Updated: Sep 6, 2022

By Donald V. Watkins

©Copyrighted and Published on March 15, 2019

On March 8, 2019, a federal jury in Birmingham, Alabama convicted me on all ten counts of conspiracy, bank fraud, and wire fraud charges following a three-week trial. The jury also convicted my son, Donald, Jr., of conspiracy and one count of wire fraud. Our sentencing is scheduled for July 16, 2019.

In the aftermath of these convictions, my family, friends and supporters have asked me whether I will appeal the guilty verdicts in my case. The answer is “yes.” Here is why:

The wire fraud convictions arise out of a business scenario where seven high net worth individuals purchased an economic interest between 2007 and 2010 in a company I owned named Watkins Pencor, LLC. This company holds my equity interests in the Masada Resource Group, LLC, family of waste-to-energy companies. Under the applicable corporate governance agreements, I had an absolute right to sell a portion of my economic interest in Watkins Pencor to these purchasers.

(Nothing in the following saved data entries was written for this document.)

Computed values

[r2SCAN+rVV10] Fm-3m TaN(100) on C2/m In2Si2O7(010), fit 2 (remark: this method failed a lab check: work of separation): work of separation = 2.62 J/m²
[r2SCAN+rVV10] P63mc BeO(10-10) on Pnma BaSi2O5(100): work of separation = 0.459 J/m², shortest distance across = 1.66 Å, interface dipole = 1.87 eV
[r2SCAN+rVV10] Cr (110)/V2C (110): work of separation = 3.90 J/m², work of adhesion (at most twice the metal's surface energy) = 3.90 J/m², contact angle = 75.8 degrees, spacing = 1.75 Å
[r2SCAN+rVV10] Fm-3m MgO(100) on P42/mnm MgF2(100): work of separation = 1.04 J/m², shortest distance across = 1.96 Å, interface dipole = -0.682 eV
[r2SCAN+rVV10] Fm-3m Pt(111) on Fd-3m LaRu2(111): work of separation = 3.64 J/m², shortest distance across = 2.66 Å, contact potential = 2.90 eV
[r2SCAN+rVV10] hexagonal MoS2 (0001)/rhombohedral B6As (01-12): work of separation = 0.845 J/m², shortest distance across = 1.91 Å, interface dipole = 0.595 eV
[r2SCAN+rVV10] I4/mmm SnF4(001) on F-43m SiC(110): work of separation = 1.95 J/m², shortest distance across = 1.62 Å, interface dipole = 1.73 eV
[r2SCAN+rVV10] orthorhombic SrSnO3 (010)/cubic CsPbBr3 (100): work of separation = 1.30 J/m², shortest distance across = 2.45 Å, interface dipole = -0.890 eV
[r2SCAN+rVV10] fcc Ag (111)/fcc Pt (111): work of separation = 3.07 J/m², shortest distance across = 2.65 Å, contact potential = -1.34 eV
[r2SCAN+rVV10] hexagonal VP (10-10)/cubic SrS (100) (remark: this method failed a lab check: work of separation): work of separation = 0.442 J/m²
[r2SCAN+rVV10] rock-salt LiF (100)/rhombohedral Bi2Se3 (0001): work of separation = 0.209 J/m², shortest distance across = 3.09 Å, interface dipole = 0.00727 eV
[r2SCAN+rVV10] cubic TiN (100)/olivine-type BeAl2O4 (010) (remark: this method failed a lab check: work of separation): work of separation = 1.47 J/m²
[r2SCAN+rVV10] cubic NiAl (110)/tetragonal GeO2 (100), coincidence cell 2 (remark: this method failed a lab check: work of separation): work of separation = 1.09 J/m²
[r2SCAN+rVV10] Fm-3m Ir(110) on Fm-3m Cu(111), fit 4: work of separation = 4.21 J/m², shortest distance across = 2.44 Å, contact potential = 0.153 eV
[r2SCAN+rVV10] Ta (110)/Ta2O5 (111) (remark: this method failed a lab check: a work of adhesion's change between two substrates): work of separation = 2.34 J/m², work of adhesion (at most twice the metal's surface energy) = 2.34 J/m², contact angle = 101 degrees
[r2SCAN+rVV10] cubic HoTl (110)/cubic HfN (100): work of separation = 2.10 J/m², shortest distance across = 2.55 Å, contact potential = 1.69 eV
[r2SCAN+rVV10] Cmc21 WP2(010) on Fm-3m TiC(100): work of separation = 1.64 J/m², shortest distance across = 1.77 Å, contact potential = 0.447 eV
[r2SCAN+rVV10] fcc Rh (100)/B2 HoMg (100), coincidence cell 2: work of separation = 4.80 J/m², shortest distance across = 2.75 Å, contact potential = 2.15 eV
[r2SCAN+rVV10] Ta (110)/N-terminated Ta2N (−12−11): work of separation = 4.62 J/m², work of adhesion (at most twice the metal's surface energy) = 4.62 J/m², contact angle = 52.1 degrees, spacing = 1.24 Å
[r2SCAN+rVV10] rock-salt NdS (100)/tetragonal Ni3P (110): work of separation = 2.01 J/m², shortest distance across = 2.30 Å, contact potential = -2.59 eV
[r2SCAN+rVV10] hexagonal AlN (10-10)/tetragonal MnF2 (100): work of separation = 1.70 J/m², shortest distance across = 1.76 Å, interface dipole = -0.353 eV
[r2SCAN+rVV10] cubic In2O3 (110)/cubic HfO2 (110): work of separation = 3.03 J/m², shortest distance across = 2.09 Å, interface dipole = -0.0959 eV
[r2SCAN+rVV10] β-NaN3 (11-20)/hexagonal WS2 (0001): work of separation = 0.234 J/m², shortest distance across = 3.09 Å, interface dipole = 0.0910 eV
[r2SCAN+rVV10] P-31m Li2ZrF6(10-11) on Pnna BiTaO4(110): work of separation = 0.814 J/m², shortest distance across = 1.96 Å, interface dipole = 1.53 eV
[r2SCAN+rVV10] cubic NaCl (110)/InSe (0001) (P6_3/mmc): work of separation = 0.184 J/m², shortest distance across = 3.26 Å, interface dipole = 0.154 eV
[r2SCAN+rVV10] tetragonal Cu2ZnGeS4 (110)/tetragonal HgCdTe2 (112) [zincblende (110)]: work of separation = 0.373 J/m², shortest distance across = 2.52 Å, interface dipole = 0.686 eV
[r2SCAN+rVV10] α-Cr2O3 (01-12)/pyroxene-type BiGaO3 (100), coincidence cell 3: work of separation = 1.62 J/m², shortest distance across = 1.94 Å, interface dipole = 0.887 eV
[r2SCAN+rVV10] Fm-3m YB12(110) on F-43m AlP(110) (remark: this method failed a lab check: work of separation): work of separation = 2.18 J/m²
[r2SCAN+rVV10] trigonal TiSe2 (0001)/hexagonal AlN (0001)A (remark: this method failed a lab check: work of separation): work of separation = 1.28 J/m²
[r2SCAN+rVV10] P-3m1 Ta2C(0001) on P-31m Ta2N(0001), fit 2: work of separation = 6.48 J/m², shortest distance across = 2.89 Å, contact potential = 0.141 eV
[r2SCAN+rVV10] P63/mmc TaS2(0001) on Pm-3m HoMg(100): work of separation = 3.05 J/m², shortest distance across = 2.52 Å, contact potential = 3.07 eV
[r2SCAN+rVV10] cubic BP (110)/SiC (110) (F-43m): work of separation = 5.18 J/m², shortest distance across = 1.67 Å, interface dipole = 0.604 eV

In 2012, one of these individuals also purchased an economic interest in an oil and gas exploration company I co-own named Nabirm Global, LLC. Again, under the applicable corporate governance agreement, I had a right to sell a portion of my economic interest in Nabirm to this purchaser.

Six of the purchasers had lawyers and investment advisors representing them at the time of their transaction. The seventh purchaser was a lawyer. I interacted directly with some of these professionals prior to the execution of the purchase agreements in question.

The sale of my economic interest in Watkins Pencor and Nabirm was irrevocable in each case. I permanently diluted the economic interests I held in these two companies in favor of the purchasers. The money from the purchase transactions legally belonged to me, to be used as I saw fit. The money was wired to one of my bank accounts and was reported on my personal tax returns. Each purchaser still holds his/her economic interest in Watkins Pencor and Nabirm today. Each company is an ongoing business enterprise.

An eighth purchaser executed an identical purchase agreement in Watkins Pencor in 2009. He understood that the money from his purchase transaction legally belonged to me, to be use as I saw fit. This purchaser is also my business partner. His name is Ralph Malone. He is a Georgia Tech engineering graduate, a former NFL player, a member of the Georgia Tech Engineering Hall of Fame, and a member of the Alabama Judicial Inquiry Commission.

The Government’s theory in my case is that the seven purchasers who testified as prosecution witnesses were “victims” of wire fraud and that the written agreements did not embody the business interest these “victims” thought they were purchasing from me. The Government used a criminal prosecution to override the contractual rights and obligations between the seller and purchasers, even though the purchasers were represented by lawyers and financial advisors at the time of their transactions and one of them was a lawyer.

The theory of the defense is simple: Each purchaser received exactly what he/she negotiated in the purchase transaction. Additionally, I answered all questions about the nature and scope of the purchase transactions in a truthful manner before the agreements were executed.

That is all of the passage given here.